Please feel free to comment with your own goals for the month, or simply to say that you have a goal for this month. As always, anyone is welcome to join in at any time. Of course anyone is free to join without publicly commenting, too.
Note: I apologize for the lateness of this post. It had been scheduled to post on a specific day, but never did.
Monday, October 3, 2011
Month 1 (Verse 11) Report: Proverbs 31 Challenge for Life
Now that the last week of September is gone, it is time to report on Month 1 (Verse 11) of the Proverbs 31 Challenge here at Fascinating Ways.
For reference, this is the introductory post for the Proverbs 31 Challenge for Life; this is the Month 1 (Verse 11) post which also mentions my personal goal. Anyone may join at any time where we are. As the introduction to the challenge said, this is meant to be a long-term journey and not something that is completed in a week, a month, or even a year.

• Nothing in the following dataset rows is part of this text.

First-principles data

Within r²SCAN, an In atom (bonded to 5 O; 2.09 Å from the defect) at an O vacancy holding one H (charge +1; as H on metal; the missing O was bonded to 1 In and 3 Zn; nearest metals Zn at 1.7 Å, In at 2.1 Å, Zn at 2.2 Å, Zn at 2.5 Å and Zn at 3.1 Å) in amorphous oxide of In and Zn in the atomic ratio 1:3 (remark: not checked against measurements; a learned potential made the glass; without the cell's charged background, about 0.2 eV higher per unit of positive charge; with the core hole its sign may differ) is found to have an initial-state In 1s core-level binding energy shift relative to the In average in the defect-free film of 0.38 eV and an In 1s binding energy shift in the initial-state approximation, relative to the same atom without the defect of 0.28 eV.
The reaction Et2S → C4H9S* + H* (by C-H scission; Et2S = diethyl sulfide) on pristine Mo(110) (1.12 nm² of surface per supercell) was studied in r2SCAN+rVV10, where its Bader charge on the reacting Mo atom in the transition state equals 0.22 e, its Bader charge on the reacting C atom in the transition state equals -0.26 e and its Bader charge on the reacting H atom in the transition state equals -0.12 e.
one adsorbed Ir atom at a B-type step (triangular microfacet) of Ir(111) with an alternating Ir–Ge step edge was studied in r2SCAN+rVV10 (remark: the adatom is metastable, as it's lower once it enters or rearranges the surface; the added element's arrangement is assumed), where its minimum Ge distance at the step's foot equals 2.36 Å, its Bader charge at the step's foot equals -0.23 e and its magnitude of the Hirshfeld spin moment at the step's foot equals 0.03 Bohr magnetons.
a single nickel atom substituted into the ruthenium lattice 4.6 Å beneath the (10-10) face was studied in BEEF-vdW on rescaled rev-vdW-DF2 geometries (remark: the same calculation in rev-vdW-DF2 missed its lab check on pure metals), where its formation energy of substitutional Ni with respect to elemental solid Ru and ferromagnetic bulk Ni equals 0.31 eV.
gaseous CF2Cl⁺ (singlet, cation of: chlorodifluoromethyl radical) was studied in ωB97X-D3(BJ), where its zero-point vibrational energy (ZPVE) equals 0.342 eV.
Within scalar-relativistic r2SCAN, an isolated pair of neutral Al and V atoms (lowest electronic state found, positive if the V end is positive) is found to have an electric dipole moment μ(r = 1.6 Å) of 3.56 D, an electric dipole moment μ(r = 1.8 Å) of 1.15 D, an electric dipole moment μ(r = 2 Å) of 1.58 D and an electric dipole moment μ(r = 2.2 Å) of 1.86 D.
Copper replacing titanium (Cu_Ti) in tetragonal perovskite PbTiO3 (Δμ_i = 0 for all elements, relative to the elemental phases) was studied in r2SCAN with HSE06 band edges (remark: not checked against measurements), where its E_form (E_F at midgap) equals 7.80 eV and its most stable charge state with the Fermi level at midgap equals -2 e.
Within LAK on r2SCAN geometries, an O atom (bonded to 1 In and 3 Zn at 1.96 to 2.17 Å) in amorphous-phase InGaZnO4 (undefected host, quenched structure no. 6) (remark: such values missed their lab check; a learned potential made the glass) is found to have a ¹⁷O C_Q of -1.17 MHz.
a freestanding HfO2 membrane with (011) faces and 8 cation layers, derived from the monoclinic P21/c polymorph (biaxial strain ε = -1.5%, bare surfaces) was studied in HSE06 on r2SCAN+rVV10 geometries (remark: not checked against measurements), where its surface formation energy (mean of both faces, relative to the equally strained crystal) equals 1.6 J/m², its E_rel (ref. bulk m-phase, P21/c, at zero strain) equals 487.8 meV per cation, its E_bulk(parent crystal, same strain) − E_bulk(monoclinic P21/c, unstrained) equals 24.1 meV per cation and its magnitude of the vacuum potential step across the slab equals 0.00 eV.
Interstitial oxygen adjacent to a substitutional aluminum impurity (O_i–Al_Si) in Si (charge +1, C2v symmetry, local vibrational mode: the 2nd highest of 3, an asymmetric Si-Al-Si stretch) was studied in PBEsol at r2SCAN's lattice, where its harmonic wavenumber for a supercell of 64 lattice sites with single-k-point sampling equals 528 cm-1.
electron-impact ion-pair formation from gas-phase BBr2I giving BBrI⁺ and Br⁻ was studied in ωB97M-V//ωB97X-D3(BJ) (remark: not checked against measurements), where its thermochemical threshold at 0 K equals 7.84 eV.
The etch step (*O)2TiF2 + HCl(g) → (*O)TiClF2 + *OH (HCl breaking the Ti-O back bond; once the site has reacted with 1 HF; Ti in place of the reacting Si atom; the site also has a dative bond to *OH) on α-cristobalite SiO2(101) surface with 4.9 single silanols/nm² (simulation box with 1.63 nm² in-plane area) was studied in HSE06-D3(BJ)//r2SCAN+rVV10 with a ωB97M-V cluster correction (remark: r2SCAN+rVV10 missed its lab check on barriers), where its energy barrier from the adsorbed reactants to the transition state equals 0.57 eV, its barrier height relative to the separated reactants equals 0.27 eV and its reverse activation barrier measured from an intermediate state equals 0.42 eV.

Computed values

Crystal & Space group & Case & Method & Remark & Result \\
\hline
vapor-phase abstraction reaction of RuCl4 with hydrogen atoms producing RuCl3 and HCl & - & - & PBE0-D3(BJ)//ωB97X-D3(BJ) & the same calculation in ωB97M-V missed its lab check on activation energies; a ground state's spin is unsure; a far lower saddle may exist & activation enthalpy at 298 K (from separated reactants, quartet path) -170.6 kJ/mol \\
elementary step CHC* → CH* + C* on HfN(100) with mixed Hf/N termination & - & - & RPBE//rev-vdW-DF2 & not checked against measurements; the program warned about an electronic state & reaction energy (each species adsorbed separately) 1.93 eV \\
amorphous mixed oxide of indium, gallium and zinc in the atomic proportions 1:1:4 & - & O atom (neighbours Ga at 1.80 Å (which has 4 O), Zn at 1.88 Å (4 O), Zn at 1.96 Å (4 O); 2.3 Å from the defect) at interstitial H (charge 0; as H on metal; nearest metals Zn at 1.8 Å, Zn at 2.1 Å, Ga at 2.4 Å, Zn at 2.4 Å and Zn at 2.9 Å) & r2SCAN & a learned potential made the glass; this form is never the stable one in HSE06 & isotropic ¹⁷O hyperfine coupling -57.9 MHz; principal ¹⁷O hyperfine value (smallest in size) -38.6 MHz; principal ¹⁷O hyperfine value (middle in size) -39.2 MHz; principal ¹⁷O hyperfine value (largest in size) -95.9 MHz \\
the gas-phase dissociative ionization e⁻ + MoMeCl3 → MoMeCl2⁺ + Cl + 2 e⁻ & - & - & r²SCAN-D4//ωB97X-D3(BJ) & not checked against measurements & thermochemical threshold energy at 0 K 12.16 eV \\
Si(110) with a monolayer of H (one on each outermost Si atom) & - & etch step (*Si)(*SiH)2SiH + H2O(g) → (*SiH)2SiH(OH) + *SiH (H2O breaking the Si-Si back bond), 1.25 nm² cell & HSE06-D3(BJ)//r²SCAN+rVV10 with a ωB97M-V cluster correction & not checked against measurements & adsorption energy before reaction (negative if bound) -0.12 eV; reaction energy (from the separated reactants to the product) -0.22 eV \\
Cu(111) (clean surface) & - & surface Cu atom (bonded to 9 Cu, and to N of the adsorbate; level with the adsorbate-free surface's top heavy atom; one of 3 alike) beside reacted NF3 (split into FN (on Cu) and 2 × F (on Cu)), coverage 1.14 per nm² & r²SCAN on r²SCAN+rVV10 geometries & other products may be lower & Bader charge of Cu (ground state) 0.22 e; Bader charge of Cu (with the core hole, counting its charge) 0.69 e; range of the initial-state Cu 2p3/2 shifts over the like atoms (highest less lowest) 0.07 eV \\
gas-phase ion-pair dissociation e⁻ + CHF$_{2}$CF$_{2}$CHF$_{2}$ → CHF$_{2}$CF$_{2}$CHF⁺ + F⁻ + e⁻ & - & parent molecule: 1,1,2,2,3,3-hexafluoropropane & r²SCAN-D4//ωB97X-D3(BJ) & not checked against measurements & thermochemical threshold energy at 0 K 10.77 eV \\
gas-phase negative ion formation via e⁻ + PtO(OH) → Pt(OH)⁻ + O & - & - & B2GP-PLYP-D3(BJ)//ωB97X-D3(BJ) & not checked against measurements; spin-contaminated & thermochemical threshold energy at 0 K 2.35 eV \\
ZrSi2 & Cmcm & Zr on Si's site paired with one Si vacancy & r2SCAN & this method missed its lab check on diffusion in compounds & migration barrier (along c) 2.04 eV; activation energy of diffusion, formation plus migration (along c, stoichiometric crystal at 300 °C) 6.43 eV \\
molybdenum (110) surface with adsorbed CO & - & 1.12 nm² cell & RPBE//rev-vdW-DF2 & a forced packing, past saturation & mean adsorption energy per adsorbate (negative if bound) (17.8 per nm²) -0.23 eV \\
[Al(C$_{3}$H$_{7}$NO$_{2}$)(OH)(H$_{2}$O)$_{4}$]2+ cation in aqueous media & - & octahedral, singlet, ligand bound by 1 carboxyl O, protonated at amine N; ligand, in any protonation state: β-alaninate & B3LYP-D4/C-PCM with 12 explicit outer waters & - & mean bond length from Al to the ligand's carboxyl O 1.915 Å; mean bond length from Al to hydroxide 1.829 Å; mean bond length from Al to water 1.937 Å; number of hydrogen bonds donated to the outer waters 8; number of hydrogen bonds accepted from the outer waters 3 \\
a-AlF$_{3}$ & - & reaction Al(NMe2)2* + F* → Al vacancy + AlF(NMe2)2(g) at a top Al atom (originally bonded to 5 F), 1.39 nm² cell & HSE06-D3(BJ)//r²SCAN+rVV10 & not checked against measurements; one site of one small amorphous model & desorption energy of the etch product 4.33 eV \\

From Rule #3 of the introductory post, this is an option for reporting progress toward your goal, if you wish to do so:
"The last week of each month, in response to another prompt here, post your progress toward the goal in the comments section. This can be reported in very general terms to protect the privacy of all involved. Progress can be posted in these terms if you like: Completed; Postponed; Still Working; Canceled; or Not Helpful."
I will post my own progress in the comments section.
Tuesday, September 27, 2011
Is It True? Is It Kind? Is It Necessary?: Proverbs 31 Challenge for Life
"Is it true? Is it kind? Is it necessary?"
I first read this series of questions on a blog post by the author Deanna Raybourn. It inspired me at the time, and I think it is helpful for my personal Proverbs 31 goal this month. The goal has to do with avoiding gossip so that my husband can trust that I will not gossip about him.
This article is a nice anecdote about the way "Is it true? Is it kind? Is it necessary?" can be used with children.
Trust is the overall theme of the Proverbs 31 Challenge this month. Trust and respect for one another are intertwined. When one respects a spouse, it is easier to trust that the spouse will make decisions that will be good for both people in the relationship. But respect does not insist on that condition. Respect for another human being allows the person to make his or her own decisions whether or not someone else thinks they are good decisions.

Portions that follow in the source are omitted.